(Excerpt begins)

In our attempts to describe data, we usually start with those descriptions that are easiest to understand.  These means we start with what are called measures of center (or central tendency).  In order for someone to get an initial understanding of the data, these are usually the first descriptions offered.  They include mean, median, and mode.  For a more exhaustive explanation of these measures, it’s best to turn to Sal Kahn.

Measures of center can give us some good introductory information about our data, but we can further explore the data through measures of spread (or dispersion).  In other words, how dispersed are the data points – how far away from each other are they?  Variance and standard deviation are the two most commonly used measures of spread, and they are interrelated.

Variance is calculated by 1) squaring the distance between each observation and the mean, and then 2) taking the average of all squared distances.  Because the difference between each observation and the mean is squared, the formula for calculating variance puts particular weight on observations that are far from the mean, or outliers.

The standard deviation for a set of observations is the square root of the variance.  So basically, a more compact version of the variance – it shows dispersion at a scale lower than variance.

Between measures of center and spread, we’ve pretty much covered descriptive statistics.  We can now move on to inferential statistics.  The first topic to cover in inferential statistics is regression, which will expand upon the measures of spread just discussed in descriptive statistics.

Regression is a measure of association.  It’s an attempt to describe an entire set of data with one single line: the line that “best fits” the linear relationship between a set of variables.  In order to understand regression, we have to first understand correlation.

Correlation measures the degree to which two phenomena are related to one another.  In order to fully understand correlation though, we have to understand why we might observe a correlation between phenomena.  There are three reasons why this could happen:

  1. There is a logical relationship between the two (or more) variables (for example, interest rates and mortgage rates)

(Excerpt ends)

→ **Exercise details**
According to the excerpt on descriptive statistics, which two measures of spread are used most often?

(Dataset extract begins)

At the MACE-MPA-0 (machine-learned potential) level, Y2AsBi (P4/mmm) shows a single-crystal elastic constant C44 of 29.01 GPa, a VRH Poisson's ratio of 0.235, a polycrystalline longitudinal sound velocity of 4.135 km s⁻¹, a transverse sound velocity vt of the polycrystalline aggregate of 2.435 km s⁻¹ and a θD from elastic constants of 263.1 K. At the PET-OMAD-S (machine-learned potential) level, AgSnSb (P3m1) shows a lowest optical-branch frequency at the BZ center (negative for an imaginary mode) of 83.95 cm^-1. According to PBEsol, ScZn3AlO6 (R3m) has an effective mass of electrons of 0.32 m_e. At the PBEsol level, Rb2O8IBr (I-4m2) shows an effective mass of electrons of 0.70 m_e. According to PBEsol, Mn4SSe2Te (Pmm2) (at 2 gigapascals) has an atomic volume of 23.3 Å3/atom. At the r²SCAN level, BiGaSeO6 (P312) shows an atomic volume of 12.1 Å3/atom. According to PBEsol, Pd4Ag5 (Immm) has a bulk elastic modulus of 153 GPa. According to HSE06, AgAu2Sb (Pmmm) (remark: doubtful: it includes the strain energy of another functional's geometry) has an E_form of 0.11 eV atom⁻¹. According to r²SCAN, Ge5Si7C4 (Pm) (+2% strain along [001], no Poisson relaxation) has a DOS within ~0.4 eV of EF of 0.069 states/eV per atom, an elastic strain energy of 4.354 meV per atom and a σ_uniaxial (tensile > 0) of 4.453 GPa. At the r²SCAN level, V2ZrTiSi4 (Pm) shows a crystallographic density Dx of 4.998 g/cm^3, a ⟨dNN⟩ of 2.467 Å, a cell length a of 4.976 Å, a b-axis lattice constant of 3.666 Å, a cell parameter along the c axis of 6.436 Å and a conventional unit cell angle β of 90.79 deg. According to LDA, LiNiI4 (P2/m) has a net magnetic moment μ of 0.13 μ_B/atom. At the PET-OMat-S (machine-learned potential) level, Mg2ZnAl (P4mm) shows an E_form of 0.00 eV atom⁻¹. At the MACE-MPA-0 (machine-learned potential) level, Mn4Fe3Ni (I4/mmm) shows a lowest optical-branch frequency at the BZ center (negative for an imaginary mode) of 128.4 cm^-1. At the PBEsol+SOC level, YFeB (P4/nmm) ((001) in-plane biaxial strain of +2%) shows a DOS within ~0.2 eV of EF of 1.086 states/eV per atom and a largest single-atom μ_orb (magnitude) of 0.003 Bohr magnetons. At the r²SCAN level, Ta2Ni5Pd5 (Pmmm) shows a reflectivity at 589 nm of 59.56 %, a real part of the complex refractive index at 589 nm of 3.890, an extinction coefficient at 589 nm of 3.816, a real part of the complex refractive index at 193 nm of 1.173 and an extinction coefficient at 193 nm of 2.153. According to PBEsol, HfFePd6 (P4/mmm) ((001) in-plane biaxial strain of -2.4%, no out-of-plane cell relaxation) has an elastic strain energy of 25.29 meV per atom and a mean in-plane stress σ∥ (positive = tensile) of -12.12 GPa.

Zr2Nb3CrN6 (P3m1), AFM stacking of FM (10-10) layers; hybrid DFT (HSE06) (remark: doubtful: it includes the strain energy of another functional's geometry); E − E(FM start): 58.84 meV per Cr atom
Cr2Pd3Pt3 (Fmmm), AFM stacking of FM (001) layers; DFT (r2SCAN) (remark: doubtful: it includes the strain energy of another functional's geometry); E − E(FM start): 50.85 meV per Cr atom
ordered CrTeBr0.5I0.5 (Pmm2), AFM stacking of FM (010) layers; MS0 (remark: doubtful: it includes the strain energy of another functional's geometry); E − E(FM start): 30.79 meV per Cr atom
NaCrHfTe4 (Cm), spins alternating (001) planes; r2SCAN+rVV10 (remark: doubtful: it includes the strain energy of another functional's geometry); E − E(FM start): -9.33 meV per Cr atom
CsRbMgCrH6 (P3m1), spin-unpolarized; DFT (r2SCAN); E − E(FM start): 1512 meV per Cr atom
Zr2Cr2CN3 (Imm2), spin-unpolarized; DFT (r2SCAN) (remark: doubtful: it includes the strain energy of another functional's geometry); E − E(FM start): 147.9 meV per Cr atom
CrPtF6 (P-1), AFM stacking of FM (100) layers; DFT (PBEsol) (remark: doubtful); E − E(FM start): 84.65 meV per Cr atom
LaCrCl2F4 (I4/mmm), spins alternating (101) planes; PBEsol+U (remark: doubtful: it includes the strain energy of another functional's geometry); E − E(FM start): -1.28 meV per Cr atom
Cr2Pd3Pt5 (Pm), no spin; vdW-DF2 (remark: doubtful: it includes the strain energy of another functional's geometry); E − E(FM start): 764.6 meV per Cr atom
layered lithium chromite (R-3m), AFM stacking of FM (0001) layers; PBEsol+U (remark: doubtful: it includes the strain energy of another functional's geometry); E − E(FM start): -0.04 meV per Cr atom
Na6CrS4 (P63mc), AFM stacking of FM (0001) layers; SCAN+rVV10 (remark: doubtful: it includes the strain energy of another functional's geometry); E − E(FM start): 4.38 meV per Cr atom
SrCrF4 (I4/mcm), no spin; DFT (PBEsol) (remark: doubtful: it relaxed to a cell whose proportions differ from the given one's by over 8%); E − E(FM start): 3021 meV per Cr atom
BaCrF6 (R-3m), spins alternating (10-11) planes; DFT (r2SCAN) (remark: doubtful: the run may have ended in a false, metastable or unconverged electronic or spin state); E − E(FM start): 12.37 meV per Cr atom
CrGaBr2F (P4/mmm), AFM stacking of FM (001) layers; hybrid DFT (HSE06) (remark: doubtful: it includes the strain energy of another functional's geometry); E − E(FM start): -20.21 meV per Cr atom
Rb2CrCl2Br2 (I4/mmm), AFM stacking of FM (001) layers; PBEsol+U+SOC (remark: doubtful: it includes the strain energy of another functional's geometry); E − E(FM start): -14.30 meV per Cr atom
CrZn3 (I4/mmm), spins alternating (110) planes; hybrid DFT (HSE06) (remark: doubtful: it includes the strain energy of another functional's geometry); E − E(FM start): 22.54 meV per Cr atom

(Dataset extract ends)
(Dataset extract begins)

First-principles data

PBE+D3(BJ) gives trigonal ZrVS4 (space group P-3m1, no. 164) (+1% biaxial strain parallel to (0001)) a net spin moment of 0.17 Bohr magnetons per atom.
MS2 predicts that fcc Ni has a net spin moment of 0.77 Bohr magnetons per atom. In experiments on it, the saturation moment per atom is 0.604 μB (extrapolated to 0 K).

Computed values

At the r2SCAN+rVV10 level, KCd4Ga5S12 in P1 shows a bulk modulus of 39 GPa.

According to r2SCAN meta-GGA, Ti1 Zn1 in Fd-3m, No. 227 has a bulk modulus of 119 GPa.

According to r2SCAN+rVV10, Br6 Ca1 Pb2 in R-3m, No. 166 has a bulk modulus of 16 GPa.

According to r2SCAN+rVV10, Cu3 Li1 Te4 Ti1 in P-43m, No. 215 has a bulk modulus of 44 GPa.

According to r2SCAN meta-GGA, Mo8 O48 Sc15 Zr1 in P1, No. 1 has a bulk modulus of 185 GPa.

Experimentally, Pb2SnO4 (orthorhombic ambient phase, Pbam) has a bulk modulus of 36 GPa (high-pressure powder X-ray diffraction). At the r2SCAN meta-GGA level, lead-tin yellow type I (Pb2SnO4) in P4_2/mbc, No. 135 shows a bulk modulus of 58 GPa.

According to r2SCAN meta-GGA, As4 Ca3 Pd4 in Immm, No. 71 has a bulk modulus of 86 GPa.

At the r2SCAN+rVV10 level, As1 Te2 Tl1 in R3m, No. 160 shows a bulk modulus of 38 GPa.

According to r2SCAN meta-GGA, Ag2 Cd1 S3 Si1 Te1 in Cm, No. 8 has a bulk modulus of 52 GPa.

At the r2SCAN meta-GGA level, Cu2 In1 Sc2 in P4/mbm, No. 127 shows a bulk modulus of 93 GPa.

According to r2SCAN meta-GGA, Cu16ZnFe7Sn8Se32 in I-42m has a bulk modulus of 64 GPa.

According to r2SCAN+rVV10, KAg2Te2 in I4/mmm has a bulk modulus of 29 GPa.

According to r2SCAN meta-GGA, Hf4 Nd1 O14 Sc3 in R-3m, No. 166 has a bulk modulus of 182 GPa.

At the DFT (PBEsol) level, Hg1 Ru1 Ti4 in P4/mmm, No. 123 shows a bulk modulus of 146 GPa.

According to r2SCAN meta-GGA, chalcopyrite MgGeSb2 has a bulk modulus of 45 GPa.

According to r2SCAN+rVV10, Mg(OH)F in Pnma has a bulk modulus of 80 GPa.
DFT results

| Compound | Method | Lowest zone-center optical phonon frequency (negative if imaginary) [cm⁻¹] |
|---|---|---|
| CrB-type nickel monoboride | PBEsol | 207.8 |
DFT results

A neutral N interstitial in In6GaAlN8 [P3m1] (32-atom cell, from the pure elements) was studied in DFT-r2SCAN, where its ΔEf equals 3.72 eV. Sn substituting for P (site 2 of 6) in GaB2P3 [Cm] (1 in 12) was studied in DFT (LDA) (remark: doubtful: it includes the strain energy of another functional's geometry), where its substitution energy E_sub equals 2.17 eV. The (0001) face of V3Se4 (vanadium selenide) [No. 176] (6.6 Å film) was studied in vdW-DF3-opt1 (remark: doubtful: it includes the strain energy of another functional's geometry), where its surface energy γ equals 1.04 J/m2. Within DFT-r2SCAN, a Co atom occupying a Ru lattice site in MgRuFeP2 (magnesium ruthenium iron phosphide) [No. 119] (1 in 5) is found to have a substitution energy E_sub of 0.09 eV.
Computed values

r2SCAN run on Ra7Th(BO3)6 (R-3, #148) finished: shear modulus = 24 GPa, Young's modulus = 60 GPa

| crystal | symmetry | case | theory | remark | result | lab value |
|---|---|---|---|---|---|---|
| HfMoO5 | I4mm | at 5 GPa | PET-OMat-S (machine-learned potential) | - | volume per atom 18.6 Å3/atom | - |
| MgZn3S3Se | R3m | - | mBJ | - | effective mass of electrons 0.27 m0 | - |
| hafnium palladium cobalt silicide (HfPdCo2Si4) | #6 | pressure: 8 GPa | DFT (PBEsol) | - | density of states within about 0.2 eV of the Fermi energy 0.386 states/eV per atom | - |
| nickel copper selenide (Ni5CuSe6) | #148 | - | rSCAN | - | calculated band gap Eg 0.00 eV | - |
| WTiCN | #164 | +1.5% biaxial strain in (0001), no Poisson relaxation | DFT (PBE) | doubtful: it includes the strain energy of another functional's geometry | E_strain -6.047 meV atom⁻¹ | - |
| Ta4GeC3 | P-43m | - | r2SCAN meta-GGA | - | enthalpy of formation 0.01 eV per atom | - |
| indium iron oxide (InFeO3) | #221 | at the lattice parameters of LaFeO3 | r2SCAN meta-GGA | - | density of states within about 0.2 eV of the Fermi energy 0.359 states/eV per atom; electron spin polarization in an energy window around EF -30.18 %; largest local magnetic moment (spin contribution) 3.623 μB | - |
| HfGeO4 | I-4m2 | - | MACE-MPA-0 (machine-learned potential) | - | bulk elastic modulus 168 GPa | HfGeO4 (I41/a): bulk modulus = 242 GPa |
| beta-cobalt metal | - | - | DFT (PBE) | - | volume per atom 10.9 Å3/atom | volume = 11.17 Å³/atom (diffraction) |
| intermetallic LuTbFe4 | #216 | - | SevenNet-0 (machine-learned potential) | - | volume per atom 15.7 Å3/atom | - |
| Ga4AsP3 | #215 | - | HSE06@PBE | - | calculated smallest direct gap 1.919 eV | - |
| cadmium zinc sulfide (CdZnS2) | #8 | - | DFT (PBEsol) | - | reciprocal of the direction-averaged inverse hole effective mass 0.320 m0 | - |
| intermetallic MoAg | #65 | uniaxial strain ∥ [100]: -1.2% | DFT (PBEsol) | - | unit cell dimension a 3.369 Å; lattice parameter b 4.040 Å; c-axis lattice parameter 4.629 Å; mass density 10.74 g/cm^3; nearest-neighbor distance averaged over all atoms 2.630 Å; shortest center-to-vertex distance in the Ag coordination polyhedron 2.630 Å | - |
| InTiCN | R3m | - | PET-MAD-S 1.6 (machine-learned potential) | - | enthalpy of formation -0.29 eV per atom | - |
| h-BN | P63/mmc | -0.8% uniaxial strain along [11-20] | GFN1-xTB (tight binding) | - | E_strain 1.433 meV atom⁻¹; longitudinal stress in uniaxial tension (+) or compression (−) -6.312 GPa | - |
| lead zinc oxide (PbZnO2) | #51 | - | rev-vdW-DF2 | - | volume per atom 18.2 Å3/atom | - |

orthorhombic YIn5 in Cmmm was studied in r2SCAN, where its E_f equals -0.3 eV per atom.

(Dataset extract ends)

→ **Written solution**
Variance and standard deviation.